By Stephen J. Hadley
Monday, January 29, 2007

The Baker-Hamilton report explained that failure in Iraq could have severe consequences for our national interests in a critical region and for our national security here at home. In my many conversations with members of Congress and foreign policy experts, few have disagreed.

The strategic review commissioned by President Bush analyzed the options for setting Iraq on a trajectory for success. Alternatives now being discussed in Congress were considered but rejected after the strategic risks and stakes were calculated.

The review considered the option of pulling U.S. forces out of Baghdad and concentrating on al-Qaeda in Iraq and training Iraqi security forces, as some in Congress recommend.

Most people agree that we must focus on fighting al-Qaeda. The president's strategy steps up this fight -- particularly in Anbar province, where al-Qaeda seeks a sanctuary. The administration also agrees that we must accelerate the training of Iraqi security forces. The president's strategy does this -- with benchmarks to track progress and bolster the size and effectiveness of those forces. Training and supporting Iraqi troops will remain our military's essential and primary mission.

But the president's review also concluded that the strategy with the best chance of success must have a plan for securing Baghdad. Without such a plan, the Iraqi government and its security institutions could fracture under the pressure of widespread sectarian violence, ethnic cleansing and mass killings. Chaos would then spread throughout the country -- and throughout the region. The al-Qaeda movement would be strengthened by the flight of Sunnis from Baghdad and an accelerated cycle of sectarian bloodletting. Iran would be emboldened and could be expected to provide more lethal aid for extremist groups. The Kurdish north would be isolated, inviting separation and regional interference. Terrorists could gain pockets of sanctuary throughout Iraq from which to threaten our allies in the region and our security here at home.

The new plan for Baghdad specifically corrects the problems that plagued previous efforts. First, it is an Iraqi-initiated plan for taking control of their capital. Second, there will be adequate forces (Iraqi and American) to hold neighborhoods cleared of terrorists and extremists. Third, there is a new operational concept -- one devised not just to pursue terrorists and extremists but to secure the population. Fourth, new rules of engagement will ensure that Iraqi and U.S. forces can pursue lawbreakers regardless of their community or sect. Fifth, security operations will be followed by economic assistance and reconstruction aid -- including billions of dollars in Iraqi funds -- offering jobs and the prospect of better lives.

As Gen. David Petraeus, the new commander of our forces in Iraq, explained in hearings before Congress last week, reinforcing U.S. troops is necessary for this new plan to succeed. Any plan that limits our ability to reinforce our troops in the field is a plan for failure -- and could hand Baghdad to terrorists and extremists before legitimate Iraqi forces are ready to take over the fight. That is an outcome the president simply could not accept.
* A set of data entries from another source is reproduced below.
Relaxed point defects in CaEr2S4 (Pnma)

Each is one defect in a periodic cell, named by the atoms that it adds and removes. Nearby atoms may have rearranged, and its site needn't be the most stable one. Unless it was free, the lattice is the bulk crystal's, which may come from another functional.

S in place of one Ca atom (Ca11Er24S49, charge +1, atomic moments summing to 0.7 μB), loosely relaxed in r2SCAN:
84
Lattice="0 -11.5844 0 -12.8706 0 0 0 0 -13.0338" pbc="T T T"
S -3.291 -10.642 -12.673
S -3.321 -2.941 -12.661
S -3.252 -6.783 -12.636
S -11.814 -10.184 -12.446
Er -5.075 -4.842 -11.951
Er -5.035 -8.709 -11.919
Ca -11.051 -6.712 -11.938
Ca -11.15 -2.813 -11.927
Er -5.067 -0.983 -11.948
S -0.334 -8.866 -11.736
S -6.847 -10.626 -11.498
S -6.859 -6.776 -11.504
S -0.37 -4.878 -11.453
S -6.861 -2.913 -11.483
S -0.466 -1.059 -11.517
Er -1.881 -2.94 -10.36
Er -1.913 -10.77 -10.341
Er -1.953 -6.647 -10.288
S -10.104 -8.62 -9.919
S -10.055 -4.824 -9.921
S -10.079 -1.031 -9.889
S -3.533 -8.719 -9.628
S -3.66 -4.852 -9.584
S -3.652 -1.018 -9.596
Er -8.407 -10.628 -9.245
Er -8.326 -6.762 -9.145
Er -8.331 -2.89 -9.132
S -0.408 -10.613 -8.073
S -6.815 -8.708 -8.105
S -0.414 -6.785 -8.058
S -6.84 -0.946 -8.07
S -6.815 -4.835 -8.04
S -0.429 -2.903 -8.024
Ca -4.792 -10.63 -7.59
Er -11.442 -8.692 -7.593
Er -11.471 -4.829 -7.596
Er -11.462 -0.978 -7.606
Ca -4.789 -6.771 -7.547
Ca -4.79 -2.888 -7.548
S -9.736 -10.624 -6.87
S -9.735 -6.755 -6.835
S -9.748 -2.912 -6.821
S -3.128 -8.692 -6.178
S -3.112 -4.825 -6.164
S -3.126 -0.973 -6.169
Er -1.384 -10.63 -5.489
Ca -8.087 -8.701 -5.494
Ca -8.109 -4.824 -5.452
Ca -8.102 -0.962 -5.47
Er -1.377 -6.764 -5.439
Er -1.363 -2.889 -5.411
S -6.039 -10.627 -4.958
S -6.048 -6.764 -4.951
S -12.438 -4.837 -4.968
S -6.048 -2.889 -4.953
S -12.451 -8.714 -4.932
S -12.435 -0.934 -4.915
Er -4.559 -8.695 -3.889
Er -4.545 -4.817 -3.882
Er -4.54 -0.976 -3.87
S -9.254 -10.604 -3.411
S -9.194 -6.712 -3.437
S -9.211 -2.911 -3.414
S -2.737 -10.629 -3.104
S -2.807 -6.749 -3.112
S -2.799 -2.905 -3.087
Er -10.878 -8.569 -2.698
Er -10.981 -4.822 -2.622
Er -10.875 -1.042 -2.642
S -5.953 -8.696 -1.516
S -12.465 -6.777 -1.51
S -5.947 -4.806 -1.523
S -12.466 -2.883 -1.539
S -5.968 -0.953 -1.525
S -12.495 -10.547 -1.355
Ca -1.852 -8.632 -1.234
Er -7.826 -10.624 -1.059
Er -7.746 -6.726 -1.105
Er -7.795 -2.873 -1.063
Ca -1.776 -1.059 -1.057
Ca -1.664 -4.838 -1.047
S -9.492 -8.622 -0.396
S -9.533 -0.964 -0.362
S -9.523 -4.807 -0.348

S in place of one Ca atom (Ca11Er24S49, charge -1, atomic moments summing to 0.7 μB), loosely relaxed in r2SCAN:
84
Lattice="0 -11.5844 0 -12.8706 0 0 0 0 -13.0338" pbc="T T T"
S -3.246 -10.613 -12.671
S -3.308 -6.72 -12.707
S -3.237 -2.86 -12.676
Er -5.014 -8.676 -11.966
Ca -11.149 -6.832 -11.973
Er -5.056 -4.81 -11.995
Ca -11.085 -2.908 -11.992
Er -5.006 -0.943 -11.954
S -0.432 -1.056 -11.725
S -0.461 -8.527 -11.582
S -6.81 -10.605 -11.479
S -6.83 -6.747 -11.498
S -0.37 -4.789 -11.465
S -6.829 -2.877 -11.5
S -12.139 -11.023 -11.235
Er -1.769 -10.559 -10.362
Er -1.896 -6.728 -10.391
Er -1.928 -2.951 -10.317
S -10.072 -8.647 -9.904
S -10.037 -4.838 -9.948
S -10.058 -1.082 -9.874
S -3.605 -8.676 -9.611
S -3.669 -4.805 -9.62
S -3.58 -0.934 -9.612
Er -8.383 -10.626 -9.231
Er -8.32 -6.778 -9.158
Er -8.29 -2.924 -9.144
S -6.832 -8.712 -8.073
S -0.434 -6.741 -8.06
S -0.418 -2.88 -8.067
S -6.828 -0.955 -8.073
S -6.807 -4.845 -8.037
S -0.462 -10.616 -7.944
Ca -4.739 -10.616 -7.614
Er -11.483 -8.677 -7.618
Ca -4.757 -6.779 -7.589
Er -11.463 -4.828 -7.626
Ca -4.768 -2.872 -7.581
Er -11.468 -0.961 -7.581
S -9.742 -10.614 -6.874
S -9.742 -6.744 -6.857
S -9.736 -2.916 -6.847
S -3.103 -8.696 -6.154
S -3.112 -4.819 -6.194
S -3.107 -0.948 -6.159
Ca -8.126 -8.687 -5.446
Er -1.367 -6.757 -5.443
Ca -8.125 -4.829 -5.429
Er -1.376 -2.883 -5.445
Ca -8.125 -0.963 -5.445
Er -1.326 -10.612 -5.328
S -6.05 -10.611 -5.007
S -12.4 -8.647 -4.996
S -6.043 -6.753 -4.978
S -12.432 -4.815 -5.008
S -6.046 -2.898 -4.979
S -12.406 -1 -4.981
Er -4.565 -8.68 -3.881
Er -4.533 -4.83 -3.889
Er -4.58 -0.955 -3.897
S -9.201 -10.615 -3.41
S -9.219 -6.748 -3.442
S -9.218 -2.9 -3.44
S -2.879 -10.612 -3.092
S -2.793 -6.753 -3.114
S -2.804 -2.889 -3.122
Er -10.961 -4.825 -2.66
Er -10.96 -8.707 -2.602
Er -10.95 -0.937 -2.596
S -12.573 -10.616 -1.769
S -12.464 -6.742 -1.561
S -5.959 -4.817 -1.557
S -12.461 -2.901 -1.57
S -5.983 -8.716 -1.53
S -5.967 -0.933 -1.531
Ca -1.716 -0.94 -1.278
Ca -1.675 -8.674 -1.116
Er -7.8 -6.773 -1.113
Ca -1.635 -4.812 -1.059
Er -7.79 -2.869 -1.116
Er -7.877 -10.622 -1.009
S -9.505 -8.644 -0.362
S -9.519 -4.827 -0.371
S -9.511 -1.018 -0.354

S in place of one Ca atom (Ca11Er24S49, charge -3, atomic moments summing to 0.7 μB), relaxed in r2SCAN:
84
Lattice="0 -11.5844 0 -12.8706 0 0 0 0 -13.0338" pbc="T T T"
S -3.348 -2.916 -12.751
S -3.347 -6.738 -12.749
S -3.265 -10.62 -12.64
Ca -11.165 -6.853 -11.971
Er -5.058 -4.828 -11.982
Ca -11.168 -2.799 -11.971
Er -5.013 -8.697 -11.941
Er -5.014 -0.956 -11.941
S -0.475 -8.563 -11.656
S -0.476 -1.09 -11.656
S -6.824 -10.618 -11.513
S -6.837 -6.759 -11.525
S -0.359 -4.828 -11.533
S -6.835 -2.897 -11.524
Er -1.881 -6.752 -10.465
Er -1.881 -2.902 -10.465
Er -1.629 -10.619 -10.374
S -9.884 -8.516 -10.007
S -10.02 -4.828 -9.952
S -9.883 -1.138 -10.006
S -3.653 -4.827 -9.663
S -11.985 -10.621 -9.555
S -3.579 -8.693 -9.621
S -3.58 -0.963 -9.622
Er -8.391 -10.619 -9.27
Er -8.259 -6.732 -9.138
Er -8.259 -2.924 -9.138
S -6.783 -8.714 -8.084
S -0.44 -6.746 -8.11
S -0.441 -2.909 -8.109
S -6.786 -0.938 -8.083
S -6.727 -4.829 -8.024
Er -11.541 -8.765 -7.768
Er -11.543 -0.89 -7.766
Er -11.451 -4.827 -7.659
Ca -4.646 -10.619 -7.613
S -0.791 -10.619 -7.649
Ca -4.697 -6.8 -7.616
Ca -4.704 -2.854 -7.613
S -9.735 -10.621 -6.907
S -9.746 -6.759 -6.895
S -9.746 -2.895 -6.895
S -3.101 -4.825 -6.207
S -3.083 -8.717 -6.075
S -3.085 -0.937 -6.078
Ca -8.138 -8.695 -5.517
Er -1.355 -6.771 -5.482
Ca -8.139 -4.827 -5.473
Er -1.355 -2.881 -5.481
Ca -8.138 -0.961 -5.514
S -12.335 -8.597 -5.057
S -12.333 -1.059 -5.056
S -6.058 -10.619 -5.019
Er -1.214 -10.622 -4.989
S -6.054 -6.752 -5.006
S -12.424 -4.826 -5.027
S -6.052 -2.902 -5.003
Er -4.596 -8.678 -3.883
Er -4.542 -4.828 -3.91
Er -4.595 -0.974 -3.884
S -9.215 -6.741 -3.466
S -9.215 -2.912 -3.465
S -9.212 -10.618 -3.446
S -2.793 -6.749 -3.133
S -2.795 -2.907 -3.135
S -3.01 -10.618 -2.979
Er -10.965 -8.685 -2.676
Er -10.965 -4.826 -2.672
Er -10.964 -0.967 -2.676
S -12.707 -10.619 -2.109
S -12.475 -6.749 -1.608
S -6.002 -4.825 -1.59
S -12.474 -2.904 -1.608
S -6.007 -8.707 -1.529
S -6.003 -0.95 -1.531
Ca -1.708 -8.676 -1.094
Er -7.824 -6.772 -1.108
Ca -1.662 -4.827 -1.096
Er -7.825 -2.878 -1.105
Ca -1.707 -0.98 -1.093
Er -7.888 -10.623 -1.044
S -9.546 -8.66 -0.423
S -9.551 -4.825 -0.372
S -9.551 -0.995 -0.423

S in place of one Er atom (Ca12Er23S49, charge +1), loosely relaxed in r2SCAN:
84
Lattice="0 -11.5844 0 -12.8706 0 0 0 0 -13.0338" pbc="T T T"
S -3.295 -10.626 -12.689
S -3.331 -6.771 -12.69
S -3.325 -2.89 -12.693
Er -5.097 -8.735 -11.977
Ca -11.209 -6.771 -11.958
Er -5.063 -4.827 -11.958
Ca -11.209 -2.893 -11.967
Er -5.094 -0.931 -11.978
Ca -11.099 -10.616 -11.836
S -6.856 -10.627 -11.519
S -0.406 -8.7 -11.463
S -6.865 -6.766 -11.482
S -0.4 -4.83 -11.492
S -6.87 -2.891 -11.48
S -0.392 -0.962 -11.453
Er -1.908 -10.623 -10.388
Er -1.895 -6.764 -10.416
Er -1.895 -2.897 -10.418
S -10.123 -8.627 -9.912
S -10.101 -4.817 -9.928
S -10.089 -0.974 -9.885
S -3.7 -8.676 -9.598
S -3.631 -4.831 -9.616
S -3.702 -0.984 -9.597
Er -8.398 -6.759 -9.211
Er -8.399 -2.896 -9.209
S -8.286 -10.632 -8.645
S -7.047 -8.973 -8.057
S -6.819 -4.824 -8.1
S -7.049 -0.664 -8.068
S -0.443 -10.617 -8.047
S -0.473 -6.715 -8.031
S -0.479 -2.93 -8.031
Er -11.557 -8.619 -7.702
Er -11.558 -1.028 -7.696
Ca -4.656 -10.615 -7.593
Ca -4.609 -6.683 -7.599
Er -11.489 -4.817 -7.566
Ca -4.593 -2.98 -7.604
S -9.64 -10.617 -6.962
S -9.746 -6.768 -6.869
S -9.739 -2.873 -6.864
S -3.079 -8.685 -6.173
S -3.082 -0.971 -6.173
S -3.068 -4.824 -6.142
Ca -8.116 -4.825 -5.482
Er -1.341 -10.623 -5.419
Er -1.34 -6.772 -5.371
Er -1.336 -2.877 -5.369
Ca -8.138 -8.655 -5.284
Ca -8.134 -1 -5.268
S -6.029 -6.775 -5.085
S -6.024 -2.879 -5.088
S -6.037 -10.616 -5.005
S -12.364 -8.71 -5.026
S -12.41 -4.825 -4.964
S -12.357 -0.943 -5.023
Er -4.533 -8.693 -3.889
Er -4.561 -4.829 -3.881
Er -4.534 -0.958 -3.891
S -9.245 -10.625 -3.433
S -9.225 -6.754 -3.4
S -9.225 -2.904 -3.399
S -2.791 -10.618 -3.109
S -2.82 -6.749 -3.095
S -2.821 -2.905 -3.096
Er -10.988 -8.694 -2.614
Er -10.974 -4.831 -2.619
Er -10.99 -0.966 -2.607
S -6.012 -8.672 -1.583
S -12.499 -6.765 -1.562
S -6.013 -4.831 -1.554
S -12.499 -2.899 -1.556
S -6.013 -0.99 -1.583
S -12.47 -10.621 -1.513
Ca -1.685 -8.699 -1.059
Er -7.825 -6.764 -1.06
Ca -1.703 -4.833 -1.068
Er -7.825 -2.898 -1.058
Ca -1.681 -0.961 -1.06
Er -7.782 -10.623 -1.017
S -9.559 -8.694 -0.334
S -9.565 -4.831 -0.322
S -9.56 -0.968 -0.328

S in place of one Er atom (Ca12Er23S49, charge -1), relaxed in r2SCAN:
84
Lattice="0 -11.5844 0 -12.8706 0 0 0 0 -13.0338" pbc="T T T"
S -3.289 -10.623 -12.692
S -3.331 -6.761 -12.711
S -3.329 -2.892 -12.707
Ca -11.078 -10.619 -12.042
Ca -11.179 -6.775 -12.001
Er -5.078 -4.825 -11.975
Ca -11.183 -2.881 -12.001
Er -5.017 -8.721 -11.847
Er -5.018 -0.937 -11.846
S -0.373 -8.687 -11.511
S -6.858 -6.787 -11.493
S -0.374 -4.829 -11.518
S -6.861 -2.869 -11.493
S -0.375 -0.968 -11.511
S -6.434 -10.62 -10.811
Er -1.832 -10.618 -10.412
Er -1.87 -6.745 -10.426
Er -1.869 -2.914 -10.425
S -10.073 -8.688 -9.925
S -10.077 -4.827 -9.945
S -10.074 -0.964 -9.926
S -3.559 -8.653 -9.59
S -3.646 -4.829 -9.645
S -3.555 -1.003 -9.59
Er -8.368 -10.619 -9.077
Er -8.349 -6.763 -9.145
Er -8.35 -2.89 -9.145
S -0.442 -10.621 -8.069
S -0.457 -6.744 -8.067
S -6.841 -4.826 -8.053
S -0.457 -2.907 -8.065
S -6.893 -8.632 -7.937
S -6.894 -1.021 -7.936
Ca -4.861 -10.618 -7.833
Er -11.513 -8.68 -7.607
Ca -4.782 -6.752 -7.597
Er -11.502 -4.825 -7.623
Ca -4.783 -2.899 -7.596
Er -11.511 -0.973 -7.605
S -9.826 -10.618 -6.864
S -9.788 -6.747 -6.852
S -9.786 -2.907 -6.851
S -3.138 -8.701 -6.241
S -3.157 -4.826 -6.177
S -3.137 -0.952 -6.24
Er -1.377 -10.619 -5.47
Er -1.404 -6.764 -5.455
Er -1.405 -2.89 -5.454
Ca -8.2 -8.71 -5.373
Ca -8.14 -4.827 -5.43
Ca -8.198 -0.943 -5.371
S -6.077 -10.618 -4.971
S -12.478 -8.672 -4.995
S -12.471 -4.826 -4.999
S -12.479 -0.982 -4.996
S -6.073 -6.761 -4.939
S -6.073 -2.892 -4.937
Er -4.524 -8.707 -4.001
Er -4.524 -0.944 -4.001
Er -4.579 -4.827 -3.867
S -9.468 -10.62 -3.625
S -9.24 -6.747 -3.416
S -9.239 -2.907 -3.415
S -2.804 -10.618 -3.146
S -2.84 -6.773 -3.118
S -2.843 -2.879 -3.115
Er -11.014 -4.827 -2.652
Er -10.947 -8.732 -2.619
Er -10.948 -0.922 -2.619
S -12.516 -6.743 -1.575
S -12.515 -2.911 -1.576
S -12.513 -10.619 -1.534
S -5.897 -8.874 -1.497
S -6.042 -4.828 -1.535
S -5.899 -0.781 -1.498
S -7.06 -10.619 -1.259
Ca -1.682 -8.686 -1.099
Er -7.893 -6.814 -1.058
Ca -1.684 -4.826 -1.092
Er -7.892 -2.841 -1.059
Ca -1.68 -0.97 -1.101
S -9.546 -4.826 -0.362
S -9.572 -8.638 -0.343
S -9.572 -1.018 -0.341

S in place of one Er atom (Ca12Er23S49, charge -3), relaxed in r2SCAN:
84
Lattice="0 -11.5844 0 -12.8706 0 0 0 0 -13.0338" pbc="T T T"
S -3.289 -10.636 -12.748
S -3.26 -6.713 -12.66
S -3.291 -2.922 -12.693
Ca -11.133 -10.633 -12.043
Er -5.115 -8.742 -12.045
Ca -11.235 -6.742 -12.001
Er -5.07 -4.829 -12.002
Ca -11.174 -2.903 -12.021
Er -5.082 -0.956 -12.047
S -0.412 -8.697 -11.505
S -0.38 -4.821 -11.486
S -6.864 -2.897 -11.461
S -0.397 -0.979 -11.51
S -6.844 -6.76 -11.439
S -6.421 -10.677 -10.813
Er -1.898 -10.628 -10.442
Er -1.89 -6.762 -10.403
Er -1.893 -2.907 -10.413
S -10.085 -8.71 -9.892
S -10.085 -4.84 -9.914
S -10.088 -0.988 -9.905
S -3.627 -8.672 -9.658
S -3.658 -4.833 -9.625
S -3.606 -1.01 -9.643
Er -8.356 -10.645 -9.098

The Baker-Hamilton report supports this conclusion. It said: "We could, however, support a short-term redeployment or surge of American combat forces to stabilize Baghdad . . . if the U.S. commander in Iraq determines that such steps would be effective." Our military commanders, and the president, have determined just that.

The focus on reinforcing our troops must not overshadow the comprehensive nature of the changes in the president's strategy. Contrary to what some have suggested, reinforcing our military presence is not the strategy -- it is a means to an end and part of a package of key strategic shifts that will fundamentally restructure our approach to achieving our objectives in Iraq.

Building on experience elsewhere in the country, the new strategy doubles the number of provincial reconstruction teams (PRTs) in Iraq. These civilian-led units will target development aid where it is needed and help the Iraqi government extend its reach to all corners of the country.

Because close civilian-military cooperation is key to success, 10 new civilian PRTs will be embedded with U.S. combat brigades.

The new strategy incorporates other essential elements of the Baker-Hamilton report, such as doubling the number of troops embedded with Iraqi forces, using benchmarks to help us and the Iraqis chart progress, and launching a renewed diplomatic effort to increase support for the Iraqi government and advance political reconciliation.

Ultimately, a strategy for success must present a realistic plan for bringing security to the people of Baghdad. This is a precondition to advancing other goals. President Bush's strategy offers such a plan -- and it is the only strategy that does.

The writer is national security adviser to the president.